When I ask Paul Armentano, deputy director of the NORML Foundation, about this, he says, “Just as alcohol prohibition took the production and sale of booze out of the hands of licensed businesses and placed it into the hands of organized crime, marijuana prohibition takes the retail cannabis market away from licensed entrepreneurs and places it into the hands of black-market criminals and cartels that settle their business disputes with violence rather than through courts of law.” He adds, “By contrast, legalizing and regulating the adult use of cannabis provides necessary controls and transparency to the existing market—allowing regulators to better govern who can legally produce and distribute the product as well as who may legally consume it.”


Keeping control


Just because someone thinks that cannabis should be legal, that’s not the same as wanting some wild-west approach with no rules. “Americans do not desire replacing criminalization with a marijuana free-for-all,” Armentano says. “Rather, they support the enactment of a pragmatic regulatory framework that allows for the licensed commercial production and retail sale of marijuana to adults, but that also restricts and discourages its use among young people.”


That framework could look like alcohol or tobacco regulation, and some evidence suggests that might work fine. “Regulations already exist governing the use, production and retail distribution of alcohol and tobacco,” Armentano notes.

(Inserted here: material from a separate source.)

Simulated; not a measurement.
{"formula": "La6NiRu2", "space_group": "C2/m", "property": "relaxed structure and formation energy", "method": {"name": "r²SCAN", "program": "dft", "known_error": "On alloys and other crystals with few anions or none in our tests, it missed measured formation enthalpies by 0.05 eV per atom and volumes by 1.5% on average. Its competing phases and elements may have used any of our builds. Put on one zero, their energies agreed within 0.13 meV per atom in nine of ten, but about one magnetic run in fifty ended in another state."}, "notes": ["A learned potential took the relaxation's first steps, and DFT finished it. No distortion of lower symmetry was looked for, except any that an order of spins or orbitals brings, so the crystal may be unstable against one.", "The hull is built from a list of measured and predicted phases of these elements, in the same method. Most of those were relaxed by a learned potential and then loosely by DFT, which in a few left the potential's cell as it was.", "In our tests the cohesive energies of 22 transition metals missed by 0.4 eV per atom on average, and a compound carries its elements' errors in proportion.", "The states at the Fermi level are averaged over about 0.1 eV.", "A label such as La1 counts that element's sites, in the structure's order.", "The formation energy is relative to double hcp La, ferromagnetic fcc Ni and hcp Ru.", "Our list of phases has no other structure of this formula, so none was compared."], "caution": "Some of these results are doubtful; see the notes after them.", "structure": {"cell": {"a": 17.151, "b": 4.232, "c": 7.837, "beta": 96.92}, "sites": [["La", "4i", 0.1655, 0, 0.0885], ["La", "4i", 0.1671, 0, 0.5755], ["La", "4i", 0.494, 0, 0.7528], ["Ni", "2a", 0, 0, 0], ["Ru", "4i", 0.3395, 0, 0.6732]], "relaxed_in": "r²SCAN", "before_relaxation": {"source": "a calculated one from the Alexandria database", "space_group": "C2/m", "cell": {"a": 17.284, "b": 4.223, "c": 7.862, "beta": 97.41}, "sites": [["La", "4i", 0.166, 0, 0.0877], ["La", "4i", 0.1677, 0, 0.5747], ["La", "4i", 0.4954, 0, 0.7529], ["Ni", "2a", 0, 0, 0], ["Ru", "4i", 0.3375, 0, 0.6747]]}}, "values": {"formation_energy_eV_per_atom": -0.245, "energy_above_hull_meV_per_atom": 41, "cohesive_energy_eV_per_atom": 4.78, "band_gap_eV": 0.0, "states_at_fermi_level_per_eV_per_atom": 0.85, "unenhanced_sommerfeld_coefficient_mJ_per_K2_per_mol_of_atoms": 2.01, "density_g_per_cm3": 6.44, "volume_Å3_per_atom": 31.37, "magnetic_order": "ferromagnetic", "kind_of_order_is_decided_in_this_method": false, "net_moment_μB_per_formula_unit": 0.75, "dimensions_of_bonding": 3, "is_polar": false, "nearest_neighbours_Å": {"La–Ru": 2.65, "La–Ni": 2.84}, "neighbours": {"La1": "2 Ru at 2.83 Å, 1 Ni at 2.84 Å and 6 La at 3.79 to 4.02 Å", "La2": "3 Ru (2 at 2.87 and 1 at 2.96 Å) and 12 La at 3.81 to 4.23 Å", "La3": "1 Ru at 2.65 Å, 2 Ni at 2.86 Å and 12 La at 3.79 to 4.26 Å", "Ni": "6 La (2 at 2.84 and 4 at 2.86 Å) [octahedron, angles 83 to 97°]", "Ru": "6 La at 2.65 to 2.96 Å [octahedron, uneven bonds, angles 82 to 97°]"}, "lowest_mixture_of_other_formulas": [{"formula": "La2Ru", "space_group": "Pnma", "share_of_atoms": 0.5, "formation_energy_eV_per_atom": -0.319, "structure_is_from": "OQMD"}, {"formula": "La4Ru", "space_group": "I4_1/amd", "share_of_atoms": 0.278, "formation_energy_eV_per_atom": -0.244, "structure_is_from": "Alexandria"}, {"formula": "LaNi", "space_group": "Cmcm", "share_of_atoms": 0.222, "formation_energy_eV_per_atom": -0.264, "structure_is_from": "the Materials Project"}], "energy_above_that_mixture_meV_per_atom": 41}, "notes_on_the_results": {"notes": ["The magnetic order is undecided, since the lowest states are too close to rank with confidence. DFT often gives a metal weak moments that the real one lacks, so this one's may not be real."]}, "run_times": {"relaxation_and_ground_state": ["The learned potential PET-OMat, first guess at the structure, which DFT may not use (9 atoms): 9 s on 4 vCPUs (AMD EPYC).", "r²SCAN single point, 2 runs (9 atoms): 15 s (120 k-points, light settings) and 44 s (36 k-points, spin-polarised) on 4 vCPUs (AMD EPYC).", "r²SCAN single point, 12 runs (9 atoms): from 11 s (360 k-points) to 59 s (360 k-points, spin-polarised) on 16 vCPUs (AMD EPYC), summing to 5.1 min.", "r²SCAN relaxation (9 atoms, 162 k-points, spin-polarised, 6 steps): 67 s on 16 vCPUs (AMD EPYC).", "r²SCAN single point with band energies (9 atoms, 360 k-points, bands at 225 k-points, spin-polarised): 68 s on 16 vCPUs (AMD EPYC).", "Together these used 2.0 vCPU-hours."]}}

Those regulations, plus public-health campaigns, seem to be working, especially for teens. Armentano says that according to the results of the 2016 Monitoring the Future Study—a federally commissioned annual survey of youth drug use—“teens’ use of alcohol and tobacco now stand at historic lows.”

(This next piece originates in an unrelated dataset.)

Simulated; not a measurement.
{"formula": "K2Zn3Cl8", "space_group": "C2/m", "property": "relaxed structure and formation energy", "method": {"name": "r²SCAN+rVV10", "program": "dft"}, "notes": ["The hull is built from a list of measured and predicted phases of these elements, in the same method. Most of those were relaxed by a learned potential and then loosely by DFT, which in a few left the potential's cell as it was.", "A label such as Zn1 counts that element's sites, in the structure's order.", "The formation energy is relative to bcc K, hcp Zn and Cl₂ molecules.", "Our list of phases has no other structure of this formula, so none was compared.", "The gap of a halide in r²SCAN+rVV10 is typically 25 to 35% too narrow, by our tests."], "values": {"formation_energy_eV_per_atom": -1.67, "energy_above_hull_meV_per_atom": 46, "cohesive_energy_eV_per_atom": 3.01, "band_gap_eV": 4.79, "gap_is_direct": false, "least_direct_gap_eV": 4.84, "density_g_per_cm3": 2.65, "volume_Å3_per_atom": 26.86, "magnetic_order": "none", "dimensions_of_bonding": 3, "is_polar": false, "nearest_neighbours_Å": {"Zn–Cl": 2.22, "K–Cl": 3.08}, "neighbours": {"K": "7 Cl (6 at 3.08 to 3.22 and 1 at 3.61 Å) [1 more Cl at 4.05 Å]", "Zn1": "6 Cl (2 at 2.22 and 4 at 2.65 Å, the nearest two 180° apart) [ZnCl₆ octahedron, uneven bonds]", "Zn2": "4 Cl (2 at 2.22 and 2 at 2.36 Å) [ZnCl₄, with angles of 92, 103, 108 and 136°]", "Cl1": "1 Zn at 2.22 Å and 1 K at 3.08 Å", "Cl2": "2 Zn at 2.36 Å (88° apart) and 2 K at 3.22 and 3.61 Å", "Cl3": "2 Zn at 2.22 and 2.65 Å (111° apart) and 2 K at 3.13 and 3.14 Å"}, "shortest_distances_of_other_pairs_Å": {"Zn–Zn": 3.27}, "lowest_mixture_of_other_formulas": [{"formula": "K2ZnCl4", "space_group": "Pna2_1", "share_of_atoms": 0.538, "formation_energy_eV_per_atom": -1.967}, {"formula": "ZnCl2", "space_group": "P4_2/nmc", "share_of_atoms": 0.462, "formation_energy_eV_per_atom": -1.424, "structure_is_from": "the Materials Project"}], "energy_above_that_mixture_meV_per_atom": 46}, "structure": {"cell": {"a": 14.797, "b": 8.75, "c": 5.922, "beta": 114.38}, "sites": [["K", "4i", 0.2706, 0, 0.6367], ["Zn", "2a", 0, 0, 0], ["Zn", "4h", 0, 0.313, 0.5], ["Cl", "4i", 0.1257, 0, 0.8884], ["Cl", "4i", 0.3961, 0, 0.2285], ["Cl", "8j", 0.0944, 0.2172, 0.3243]], "relaxed_in": "r²SCAN+rVV10", "before_relaxation": {"source": "a calculated one from the Alexandria database", "space_group": "C2/m", "cell": {"a": 14.934, "b": 9.283, "c": 6.225, "beta": 114.27}, "sites": [["K", "4i", 0.2698, 0, 0.6476], ["Zn", "2a", 0, 0, 0], ["Zn", "4h", 0, 0.3224, 0.5], ["Cl", "4i", 0.1325, 0, 0.9336], ["Cl", "4i", 0.4007, 0, 0.2319], ["Cl", "8j", 0.0957, 0.2184, 0.346]]}}, "notes_on_the_results": {"notes": ["DFT reaches this structure both by itself and after a learned potential has taken the relaxation's first steps. No distortion of lower symmetry was looked for, except any that an order of spins or orbitals brings, so the crystal may be unstable against one.", "Through its 6 Cl, Zn1 shares corners with 4 Zn (Zn–Cl–Zn 111°). Through its 4 Cl, Zn2 shares an edge with 1 Zn, and corners with 2 Zn (Zn–Cl–Zn 111°). That count leaves out K.", "No moments survive from a start with parallel spins.", "The band gap is indirect, from the zone-boundary point k = (1, 0, −0.5) to Γ. The least direct gap lies at Γ. Here k is in the reciprocal axes of the conventional cell."], "on_the_method": {"known_error": "On compounds with a large volume per atom in our tests, it missed measured formation enthalpies by 0.06 eV per atom and volumes by 1.7% on average. Its competing phases and elements may have used any of our builds. Put on one zero, their energies agreed within 0.13 meV per atom in nine of ten, but about one magnetic run in fifty ended in another state."}}, "run_times": {"relaxation_and_ground_state": ["The learned potential PET-MAD, first guess at the structure, which DFT may not use (13 atoms): 13 s on 4 vCPUs (AMD EPYC).", "r²SCAN+rVV10 single point, 2 runs (13 atoms, 24 k-points, spin-polarised): 20 to 21 s each on 4 vCPUs (Intel Xeon).", "r²SCAN+rVV10 single point (13 atoms, 135 k-points): 11 s on 16 vCPUs (Intel Xeon).", "r²SCAN+rVV10 relaxation, 2 runs (13 atoms, 24 k-points): 8 s (5 steps) and 9 s (6 steps) on 16 vCPUs (Intel Xeon).", "r²SCAN+rVV10 single point with band energies, 2 runs (13 atoms, 24 k-points): 7 s (bands at 35 k-points) and 8 s (bands at 79 k-points) on 16 vCPUs (Intel Xeon).", "Together these used 15 vCPU-minutes."]}}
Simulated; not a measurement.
{"formula": "SrEu2SbBr3", "space_group": "P4/mmm", "property": "orbital make-up of the electronic states", "method": {"name": "r²SCAN+rVV10, with Löwdin's projections of the states", "program": "our DFT code", "known_error": "In our tests on 61 crystals, our DFT code and VASP agreed within 0.05 eV on a centre and 1 point on a share nine times in ten, but another choice of orbitals often changes a share by 10 to 60% of itself, and typically moves a centre by 0.1 eV, or by 0.3 for an early metal's d and 0.7 for a metal's p."}, "notes": ["Our DFT code projects the states on free atoms' orbitals, made orthogonal by Löwdin's method, and our own script averages over energy, so counts and shares are approximate.", "A shell's centre is the mean energy of the middle 80% of its filled states, over all its element's atoms, and its marks are the means around their 10% and 90% points. Its count includes its share of the bonds, so a formally empty shell has one too.", "Energies are from the Fermi level, and states are counted down to −12 eV, or −17 for Eu 5d, Sb 5s, Sb 5p and Br 4p. A shell may have gaps between its marks, so its centre is a mean and needn't be a level. Weight in a distant band can pull a mark far out, and the centre too.", "Densities of states are of both spins, and are converged to about 5%, except beside narrow peaks and in dips. Those at the Fermi level are averaged over about 0.1 eV, so beside a steep edge they take in its tail.", "The rest of the states lies in shells that aren't named, such as most elements' outer s, or in no orbital, as between the atoms. Most metals' empty p shells aren't projected on, so their neighbours' counts and shares take in part of that weight.", "The empty d shell of Sr is projected on for the shares, and not for the counts.", "The d shells of Sr and Eu are wide enough to take in part of the neighbours' states, so their weight in the filled states and at the Fermi level can be too high.", "These states are calculated without spin–orbit coupling, which would split Br 4p, Eu 4f and Sb 5p.", "The remaining notes are on the crystal's structure and ground state.", "r²SCAN can make the volume of a compound of divalent Eu 5% too small."], "caution": "The crystal's structure or ground state is in some doubt; see the notes after the results.", "values": {"filled_shells": {"Eu 5d": {"electrons_per_atom": 1.2, "centre_eV": -4.01, "lower_mark_eV": null, "upper_mark_eV": -1.5}, "Eu 4f": {"electrons_per_atom": 7.0, "centre_eV": -0.35, "lower_mark_eV": -0.4, "upper_mark_eV": -0.3}, "Sb 5s": {"electrons_per_atom": 1.5, "centre_eV": -9.14, "lower_mark_eV": -9.4, "upper_mark_eV": -8.6}, "Sb 5p": {"electrons_per_atom": 4.3, "centre_eV": -2.19, "lower_mark_eV": -2.7, "upper_mark_eV": -1.6}, "Br 4p": {"electrons_per_atom": 5.5, "centre_eV": -5.1, "lower_mark_eV": -5.7, "upper_mark_eV": -4.4}}, "states_at_the_fermi_level_per_eV_per_atom": 0.016, "mean_states_per_eV_per_atom_in_ranges_from_the_fermi_level": {"−1.5 to 0 eV": 1.36, "−0.3 to 0 eV": 1.0, "0 to 0.3 eV": 0.019, "0 to 1.5 eV": 0.2}, "shares_at_the_fermi_level_percent": {"Eu 4f": 78, "Eu 5d": 10, "Sb 5p": 8, "Sr 4d": 3, "Br 4p": 1, "the rest": 1}, "states_at_the_fermi_level_per_eV_per_atom_of_its_element": {"Sr 4d": 0.003, "Eu 5d": 0.005, "Eu 4f": 0.044, "Sb 5s": 0.0, "Sb 5p": 0.009, "Br 4p": 0.001}}, "structure": {"cell": {"a": 6.297, "c": 6.336}, "sites": [["Sr", "1a", 0, 0, 0], ["Eu", "2e", 0, 0.5, 0.5], ["Sb", "1b", 0, 0, 0.5], ["Br", "1d", 0.5, 0.5, 0.5], ["Br", "2f", 0, 0.5, 0]], "relaxed_in": "r²SCAN+rVV10", "starting_structure": "a calculated one from the Open Quantum Materials Database"}, "ground_state": {"method": "r²SCAN+rVV10", "program": "our DFT code", "energy_above_hull_meV_per_atom": 52, "magnetic_order": "ferromagnetic", "kind_of_order_is_decided_in_this_method": false}, "notes_on_the_results": {"notes": ["Part of Eu 5d lies far down, among the s bands, which pull its lower mark down to −8.0 eV, so that isn't given as a value.", "Within 1.5 eV of the Fermi level the density of states, per eV and atom and averaged over about 0.1 eV, is highest (9.79) at −0.35 eV. It stays above half of that from −0.42 to −0.28 eV. Unaveraged, it is under 0.002, as in a gap or a very light band, from about −1.08 to −0.43 eV.", "The remaining notes are on the crystal's structure and ground state.", "The magnetic order is undecided, since the lowest states are too close to rank with confidence.", "r²SCAN puts europium's filled 4f states too high, which often closes a gap, and then makes its magnetic order unreliable. In that functional the crystal's electrons nearly fill whole bands, so the real one may well be a semiconductor.", "Spin–orbit coupling takes the ground state's density of states at the Fermi level from 0.02 to 0.10 per eV per atom.", "r²SCAN+rVV10 can choose the wrong magnetic order in a metal."]}, "run_times": {"this_property": ["Our DFT code, r²SCAN+rVV10 single point with density of states, 2 runs (7 atoms, 6×6×6 k-mesh, 11×11×11 k-mesh for the density of states, spin-polarised): 37 to 39 s each on 16 vCPUs (Intel Xeon).", "Of these, the runs added for the analysis of the shells (methods run: r²SCAN+rVV10) used 10 vCPU-minutes.", "Of these, the runs added for the analysis of the Fermi level (methods run: r²SCAN+rVV10) used 9.9 vCPU-minutes.", "A calculation may also rest on runs that weren't added for it."]}}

So, maybe the way forward with cannabis could benefit from similar methods. But maybe it doesn’t require all the same constraints. For example, Armentano calls alcohol and tobacco “two substances that are far more dangerous and costlier to society than is the responsible adult use of cannabis.” 


Perhaps, governments—at state and federal levels—must decide what is enough. The best solution could be a balanced one. “Advocating for marijuana’s continued criminalization does nothing to offset the plant’s potential risks to the individual user and to society,” Armentano says. “It only compounds them.” Conversely, making any nation a wild west of cannabis could cause other issues. No regulation leads to problems like selling fake or ineffective products—possibly even dangerous ones. If people on different sides of the cannabis fence could understand each other a little better, maybe a reasonable balance can be found.